Procrastination is putting off doing something. For example, a parent can do this by putting off a party for their small child by saying they are too busy. The parent can deal with this by making the party an event they commit to doing, and then planning it for their child by setting a date.
Stubbornness is actively resisting an event or obligation. For example, a parent can resist cutting their child’s hair because it is distasteful to them. The parent can address this by telling the child they do not like cutting hair and taking the child to get their hair cut.
Resentment by a parent towards a child can occur when the child does something the parent does not like and the child detect the dissatisfaction of the parent. For example, a parent might be upset because a child obligated them to entertaining their friends at a time they wanted to do something else, and the parent reluctantly concedes to do it. The parent can address this by carefully explaining to the child that they cannot follow through with the commitment the child made.

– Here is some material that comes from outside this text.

First-principles data

The (010) surface of MgCdS2 in Pmc21 (7.0 Å film) was studied in HISS, where its E_vac − E_VBM equals 7.41 eV. A (010) slab of ordered Mg0.2Zn0.8O in Immm (6.4 Å thick) was studied in DFT-r2SCAN, where its E_vac − E_VBM equals 5.12 eV. A two-dimensional crystal of CdCl2-type MgCl2 (1 monolayer) was studied in rSCAN, where its E_vac − E_VBM equals 8.71 eV. Within DFT (LDA), a two-dimensional crystal of Sn2HfS6 in P-31m (2-layer slab) is found to have an E_vac − E_VBM of 6.91 eV. Within vdW-DF-cx, a sheet of Bi2O2ClBr in P4mm (1 layer) (remark: doubtful) is found to have an E_vac − E_VBM of 7.41 eV. Within DFT-HSE06, a (10-10) slab of ZrAl2PbO6 in P-3m1 (9.0 Å thick) is found to have an E_vac − E_VBM of 5.67 eV. Within r2SCAN-L, a (001) slab of AgScSe2 in P212121 (19.6 Å thick) is found to have an E_vac − E_VBM of 5.82 eV. A (010)-oriented film of MnAg3F7 (slab thickness of about 11 Å, surface indexed in the ordered cell) was studied in DFT-PBEsol, where its E_vac − E_VBM equals 6.06 eV. The (010) surface of ScAsTe in Pnma (7.8 Å film) was studied in WC, where its E_vac − E_VBM equals 4.62 eV. A (100) slab of ordered AlP0.4As0.6 in C2 (4.4 Å thick) was studied in DFT-PBEsol, where its E_vac − E_VBM equals 4.80 eV. A (100) slab of Bi2Te2Se in P21/m (12.3 Å thick) was studied in optB86b-vdW, where its E_vac − E_VBM equals 5.14 eV. Within HISS+SOC, a (11-20)-oriented film of CdBaOS (slab thickness of about 8 Å, indexed in the ordered cell, Ba atoms nearest the surface replaced with Ca) is found to have an E_vac − E_VBM of 6.47 eV. Within SG4, a two-dimensional crystal of TaNaBr6 in C2/m (2-layer slab) is found to have an E_vac − E_VBM of 6.79 eV. Within DFT-r2SCAN, a two-dimensional crystal of TiZr2S3Se3 is found to have an E_vac − E_VBM of 6.04 eV. A two-dimensional crystal of Ge2PtS2Te2 in C2/m (3-layer slab) was studied in BEEF-vdW, where its E_vac − E_VBM equals 5.84 eV. A (110) slab of ordered Cd0.5Zn0.5O in Cmc21 (9.1 Å thick) was studied in r2SCAN+D3(BJ) (remark: doubtful: the cells may differ in a second way, such as a distortion that only some of them made, so their differences needn't come from the stated change), where its E_vac − E_VBM equals 5.81 eV.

Sullenness is when a parent is pouting trying to get the child to feel remorse for what they have done. An example of this is when a parent avoids their child after the child decided to associate with a friend that the parent does not approve of. The parent can cope with this by telling the child plainly that they disapprove, and setting the guidelines for how that relationship will be dealt with by the family.
Victimization is the process of making someone a victim or sacrifice. An example would be a parent verbalizing the sacrifice of time or money that they are giving in order that their child can have a n advantage. The parent must recognize that their decision to do something for their child was their choice and the child should not be made to feel guilty for their free choice.
Ambiguity is the act of speaking cryptically and taking away the sense of security in the child. A parent can do this by making a sarcastic remark to a child affirming that their efforts to learn by reading library books all day instead of working is a good choice when they believe differently. A parent can address this by avoiding sarcastic remarks and encouraging the child.
Fear of Intimacy
Because a parent may be afraid to bare their soul to their child, they may act out of anger to divert attention away from this fear. For example, a child may be talking intimately to the parent about their feelings for a member of the opposite sex, and the parent becomes angry as a ploy to avoid intimacy. The parent can remedy this by listening to the child without lots of comments and helping the child sort through their feelings.
A chaotic situation may be generated by the parent to divert attention away from something else. For example, a parent may declare that they have a business emergency and cannot talk with their child about transportation to a desire sporting activity. The parent can cope with this by taking a deep breath, carefully listening to the child, and endeavoring to make an effort to help make accommodations for the child’s adventure.
The practice of deliberately holding back or stopping an event or process is obstructionism. A parent can do this by ‘forgetting’ to take care of technical procedures necessary for their child to participate in an activity they do not want to pay for. The parent can deal with this by telling the child that they cannot afford the activity.